Caamp. An acronym that not a lot of people know, stands for Consuming abnormal amounts of Makers and PBR. It’s also the name of the Ohioan musician trio Caamp.
When you go to a Caamp show, you do exactly as their acronym name suggests. Sure, the show is bound to be somewhat blurred, but the band’s banjo plucking, guitar riffs, and raspy yet soothing vocals, poignantly remain and rattle around in your hungover brain. Caamp puts on one hell of a live show, and their new album By and By is no different.
By and By, which just dropped last Friday on Momma and Papa records, is an emotional roller coaster. Experimental guitar and banjo playing quickly thrust you through a frenzy of wild turns, and lush harmonies and lyricism take you through lofty loops and dips until you come to a sudden drop with the adolescent love-themed track “Peach Fuzz”.
The new album rings with an overall reflective tone and soothing nostalgia which becomes obvious on songs like “Huckleberry Love” and the title track “By and By,” where you can feel the trio endearingly looking back on times past. Having had one of their biggest years yet, the guys certainly have a lot to look back on. “Writing and recording come pretty naturally to us,” says Evan Westfall. “The songs come out of nowhere. We’ve had the opportunity to travel so much around the country and the world this past year—meeting so many new people, new places, foods, experiences—and all of these new experiences, have been naturally inspiring to us. We don’t really meet up and say, ‘Let’s write this song on this day.’ It normally just happens when we get home from a long tour. When we are all back, and at our homes, that’s when it all kind of just pops out.”

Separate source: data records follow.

Computed values

We ran vdW-DF-cx on ZrIr2Cu (P4/mmm, No. 123) (remark: doubtful: the average over energy may be far from the value at the Fermi level itself, and can even change the other way) and found that its electronic density of states near the Fermi level (within about 0.4 eV) is 0.726 states/eV per atom.
When V2Ru2CoNiPt2 (Pmmm, No. 47) ((1,1) superlattice) is calculated with DFT-r2SCAN, the electronic density of states near the Fermi level (within about 0.4 eV) is 0.846 states/eV per atom.
When ZrTaC2 (R-3m, No. 166) ((2,2) superlattice) is calculated with DFT-PBEsol, the electronic density of states near the Fermi level (within about 0.4 eV) is 0.265 states/eV per atom, the Hill shear modulus is 207.3 GPa, the E_VRH is 501.3 GPa, the Poisson's ratio (Hill) is 0.209, the isotropic aggregate V_P is 7.346 km s⁻¹ and the speed of sound (shear waves, polycrystal) is 4.454 km s⁻¹.
When HfW2N (P4/nmm, No. 129) is calculated with DFT-r2SCAN, the electronic density of states near the Fermi level (within about 0.4 eV) is 0.446 states/eV per atom.
We ran DFT-PBEsol on NbMoAs4 (P2/c, No. 13) ((2,2) superlattice) and found that its electronic density of states near the Fermi level (within about 0.4 eV) is 0.389 states/eV per atom.
We ran DFT-r2SCAN on Cr2FeGa (Immm, No. 71) and found that its electronic density of states near the Fermi level (within about 0.4 eV) is 0.784 states/eV per atom.
When Na2TiAlTe4 (P-3m1, No. 164) ((2,2) superlattice) is calculated with vdW-DF2, the electronic density of states near the Fermi level (within about 0.4 eV) is 0.453 states/eV per atom, the DOS spin polarization near E_F is 74.04 % and the highest spin magnetic moment among all atomic sites is 0.882 Bohr magnetons.
We ran vdW-DF3-opt1 on TiMo (Pmmm, No. 47) ((1,1) superlattice) and found that its electronic density of states near the Fermi level (within about 0.4 eV) is 1.210 states/eV per atom.
When HfSnPb (Amm2, No. 38) ((1,1) superlattice) is calculated with LAK, the electronic density of states near the Fermi level (within about 0.4 eV) is 0.368 states/eV per atom.
When Sc6SiGeS4 (Pmmn, No. 59) ((2,2) superlattice) is calculated with DFT-r2SCAN, the electronic density of states near the Fermi level (within about 0.4 eV) is 0.310 states/eV per atom.
We ran DFT-r2SCAN on MgCdTeSe (P4mm, No. 99) ((2,2) superlattice) and found that its electronic density of states near the Fermi level (within about 0.4 eV) is 0.115 states/eV per atom.
When CuNi (P-3m1) (2 + 2 superlattice) is calculated with SOGGA, the electronic density of states near the Fermi level (within about 0.4 eV) is 1.122 states/eV per atom, the DOS spin polarization near E_F is -37.13 % and the highest spin magnetic moment among all atomic sites is 0.394 Bohr magnetons.
We ran DFT-PBEsol on Mn2Co4AlGe (P4/nmm, No. 129) ((2,2) superlattice) and found that its electronic density of states near the Fermi level (within about 0.4 eV) is 0.495 states/eV per atom, its DOS spin polarization near E_F is 70.81 %, its highest spin magnetic moment among all atomic sites is 2.852 Bohr magnetons, its magnetocrystalline anisotropy per atom (positive favours an easy axis over an easy plane) is 0.003 meV/atom, its magneto-crystalline anisotropy energy (MAE) per volume (positive values favour an easy axis) is 0.047 MJ/m³ and its μ_orb of the most magnetic element is 0.015 Bohr magnetons.
We ran optB86b-vdW on CaNiPdGeSi (Pma2, No. 28) ((2,2) superlattice) and found that its electronic density of states near the Fermi level (within about 0.4 eV) is 0.515 states/eV per atom.
When PdGa (Pm-3m, No. 221) is calculated with DFT-r2SCAN, the electronic density of states near the Fermi level (within about 0.4 eV) is 0.339 states/eV per atom, the Hill shear modulus is 29.13 GPa, the E_VRH is 82.19 GPa, the elastic modulus C11 is 174.2 GPa, the elastic modulus C12 is 143.4 GPa and the elastic modulus C44 is 44.53 GPa.
When Ti2CrCo (P4/mmm, No. 123) is calculated with DFT-r2SCAN, the electronic density of states near the Fermi level (within about 0.4 eV) is 0.903 states/eV per atom.
When TaNbN2 (Pbcm) (2 + 2 superlattice) is calculated with DFT-PBEsol, the electronic density of states near the Fermi level (within about 0.4 eV) is 0.199 states/eV per atom, the Hill shear modulus is 220.2 GPa, the E_VRH is 546.6 GPa, the Poisson's ratio (Hill) is 0.241, the isotropic aggregate V_P is 7.334 km s⁻¹ and the speed of sound (shear waves, polycrystal) is 4.283 km s⁻¹.
When Mg4NiPdAl2 (P-6m2, No. 187) ((3,3) superlattice) is calculated with DFT-HSE06 (remark: doubtful: the k-mesh, or the interpolation on it, may be too coarse), the electronic density of states near the Fermi level (within about 0.4 eV) is 0.272 states/eV per atom.
When D019 Ti3Sn (P63/mmc, No. 194) is calculated with DFT (LDA), the electronic density of states near the Fermi level (within about 0.4 eV) is 1.277 states/eV per atom.
When β-Ti3Au (Pm-3n) is calculated with HSE12, the electronic density of states near the Fermi level (within about 0.4 eV) is 0.547 states/eV per atom.
We ran SCAN+rVV10 on TaN (P-62m, No. 189) and found that its electronic density of states near the Fermi level (within about 0.4 eV) is 0.106 states/eV per atom.
When Zr3Pb (P63/mmc, No. 194) is calculated with optB88-vdW, the electronic density of states near the Fermi level (within about 0.4 eV) is 1.042 states/eV per atom.
When MnV2Mo (Immm, No. 71) is calculated with mBEEF, the electronic density of states near the Fermi level (within about 0.4 eV) is 0.674 states/eV per atom.
When orthorhombic PdGe is calculated with HISS, the electronic density of states near the Fermi level (within about 0.4 eV) is 0.201 states/eV per atom.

That’s the way Caamp keeps at their own pace, using their own process, letting their lyrics come at them as they will. “I can’t speak for Taylor, but I know he works really fast. For me, it’s all over the place, sometimes I’ll just keep a line or two or a melody for almost a year before I do anything with it,” says Westfall.
This album proved no different during the writing and production process. The track “On and On and On” was penned when the three friends had just gotten back from the Tonder Festival in Denmark. “We just had a full 24-hour travel day, got back home and just felt like jamming, so we picked up our instruments and I think did that whole thing in about 20 minutes.”
There’s an openness to Caamp’s sound, a vulnerability. Each member feels comfortable openly creating in front of each other. But that fact doesn’t come as surprise once you find out how long the three Athens, Ohio natives have known each other. Westfall and Taylor Meier have been friends since they were kids. Originally started as a duo, Caamp eventually added Matt Vinson to the lineup after meeting and hearing him play at an open mic in their hometown. It took a few years of begging, but Vinson eventually joined the band.
“We were playing a show at Taylor’s house for our album release, and we asked Matt if he would open up for us,” explains Westfall. “We just hit it off and stayed in touch when he went out to Denver to work at this recording studio. We went out there and recorded Boys, side A and B. We had to convince him to play bass for us for that project, and then we begged him to move back to Ohio and join us. He took some convincing—had to buy him a few beers, took him out to a few dinners, wined and dined him.”
There is an adolescent wonder in the band’s music and all three men in the group seem to share it. “One thing I love about the guys is that we all like to try different things and be weird and experiment. We all love when someone has a new idea regardless of what it is,” says Westfall. “We like different sounds and we love when someone has a new idea and wants to be weird, it makes it more exciting in the studio.”
Caamp stays true to Caamp, which means staying true to their authentic selves. Creating the same sound, album after album, so that fans immediately know it’s them from the first pluck of a chord, has never been the band M.O. “People fell in love with Caamp because of Taylor’s voice and the words and the banjo,” says Westfall. “We love that. That’s what got people into us in the first place and it also doesn’t hurt that we love making that kind of music.”
“It keeps it interesting for us to not just make banjo and guitar-driven music, but stuff with a little more instrumentation because we don’t want to get burnt out. It keeps it fresh for us and I hope it keeps it fresh for the people,” says Westfall. “We get comments about how we should just stick to our old stuff. But it’s about both, we care about what other people want, but it’s a fine line, it goes both ways, we just want to stay fresh.”
The band tour constantly, having hit over 50 shows—including a sold-out Red Rocks and two European stints—since December. They have another tour revving up to start and don’t plan on slowing down anytime soon. They’re probably coming close to your hometown and you will most likely catch them at your local dive sucking down a beer and running the pool table.